Austin Iraoya, a Research Associate at the Centre for the Study of the Economies of Africa (CSEA) discussed the Economic and Public Health Impacts of SSB Tax. There is a global suite of evidence supporting the implementation of SSB taxes as key to curbing the rise in NCDs and also raising the revenue generation of government. Across jurisdictions where taxes on SSB have been implemented, there was a significant shift in public consumption of SSBs to healthier alternatives with less sugar. Iraoya also discussed the challenges impacting the implementation of the tax on SSBs in Nigeria nothing that the manufacturing industry had resorted to misinformation to build public opposition against the benefits of the tax.

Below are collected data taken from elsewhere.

Calculated properties

Crystal, Symmetry, System, Method, Remark, Result
gas-phase reaction GaMe2(SiH3) → GaMe(SiH3) + Me, -, -, a collision-limit estimate on CCSD(T)//PBE0-D3(BJ), not checked against measurements, upper-limit estimate of log10(k_∞ / s⁻¹) at T = 200 °C -16.3; upper-limit estimate of log10(k_∞ / s⁻¹) at T = 300 °C -10.4; upper-limit estimate of log10(k_∞ / s⁻¹) at T = 400 °C -6.2
near-interfacial O vacancy in the am-Al2O3/ZnO(11-20) heterostructure, -, "5.3 Å into the amorphous Al2O3 from interface 1, total charge +1, reaction: H in the O vacancy → the vacancy + H on a nearby anion", r2SCAN + transition-state theory with a kT/h prefactor, one path at one site in one model; not checked against measurements, "decadic logarithm of the forward rate constant in 1/s, corrected for zero-point energy, at 125 °C -25.1; decadic logarithm of the forward rate constant in 1/s, corrected for zero-point energy, at 400 °C -9.3"
[Co(C3H3NS)(H2O)5]2+ cation in aqueous media, -, "octahedral, quartet, ligand bound by 1 ring N; ligand, in any protonation state: thiazole", B3LYP-D4/C-PCM with no outer waters, -, Co-N(ring) coordination bond length 2.100 Å; length of the shortest Co–OH₂ bond 2.122 Å; length of the longest cobalt–water bond 2.145 Å
gas-phase reaction SiI3N(CH3)2 → SiIN(CH3)2 + I2, -, -, ωB97M(2)//PBE0-D3(BJ), the same calculation in ωB97M-V missed its lab check on main-group barriers; the program warned about an electronic state, ΔH‡ at 298 K for one step 282.7 kJ/mol
gaseous acetone, -, "O atom (bonded to C), isolated molecule", r2SCAN+rVV10, -, bonded O–C distance 1.21 Å
WOF3 on Si-terminated tetragonal WSi2(112), -, -, rev-vdW-DF2, "this method missed its lab check on binding energies; some starts fell apart, so it may be short-lived", "harmonic ΔG_ads at 200 °C, 10 Pa -1.84 eV; harmonic ΔG_ads at 300 °C, 10 Pa -1.53 eV; harmonic ΔG_ads at 400 °C, 10 Pa -1.23 eV"
cerium dioxide, "Fm-3m, #225", "fluorite-type structure, in shear on (001) along [110], other stresses relaxed", r2SCAN, not checked against measurements; approximate; only a few wavevectors were tested, true stress at the onset of the first instability (soft phonon mode) 9.50 GPa; engineering shear strain γ at first instability 21.0 %
monoclinic hafnia, "P2_1/c, #14", "Y substituting for Hf (YHf), charge +1, spin 1, about C1 symmetry, nucleus: Hf with 7 O at 2.04 to 2.22 Å, 2.14 Å from the atom with the most spin", DD-PBE0 on HSE06 geometries, "a lower, rearranged state exists", N↑ − N↓ in the atom's Voronoi cell -0.014 electrons
the gas-phase dissociative electron attachment e⁻ + HfCl3(dmp) → HfCl3⁻ + dmp, -, dmp: 3-dimethylaminopropyl, B2GP-PLYP-D3(BJ)//ωB97X-D3(BJ), not checked against measurements, 0 K thermochemical threshold energy 2.96 eV
low quartz (silicon dioxide), -, "Zr–vacancy complex (ZrSi–VSi), charge -1, spin 1/2, about C1 symmetry, nucleus: Zr with 6 O at 1.96 to 2.42 Å, part of the defect, 2.42 Å from the atom with the most spin", DD-PBE0 on HSE06 geometries, the isotropic part lacks core polarization, ⁹¹Zr anisotropic hyperfine coupling constant b (A∥ = a + 2b) 0.39 MHz
an isolated pair of neutral K and W atoms, -, "lowest electronic state found, head-on collision, by centre-of-mass energy", scalar-relativistic MP2, "not checked against measurements; lacks spin-orbit coupling, which matters here; less sure, as one determinant describes the pair poorly", minimum interatomic separation R_min in a collision at 1 eV 2.257 Å
SiFI* on the Si-terminated hexagonal MoSi2(10-11) surface, -, -, rev-vdW-DF2, the surface itself rearranges, Bader charge on the adsorbate (net) -0.15 e; adsorption-induced work function change at a coverage of one adsorbate per 1.07 nm² 0.00 eV; wavenumber of the stiffest harmonic adsorbate mode 813 cm⁻¹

He expressed the need to encourage manufacturers of SSBs to reformulate their products with less sugar to promote public health.
At the end of the enlightening sessions, the meeting progressed with a plenary session set to inform policy and legislative processes for an effective SSB tax regime and improved public health outlook in Nigeria. The outcome of the plenary, a communique, highlighted amongst other recommendations, the need for immediate action to sustain and progressively raise Nigeria’s SSB tax rate to match global recommendations, for policymakers to invest in local research to draw out contextual realities necessary to enhance actions to reduce sugar intake in the society, for stakeholders to monitor and evaluate the implementation of the SSB tax, and for stakeholders to work with school administrators to implement sugar policies that control how young children consume carbonated drinks in schools.
At the end of the highly interactive forum, participants and stakeholders thanked CAPPA for providing the platform for such a robust exchange of learning, ideas and contributions towards strengthening Nigeria’s SSB Tax regime. They promised to work together with CAPPA to advance the ultimate cause for improved public health.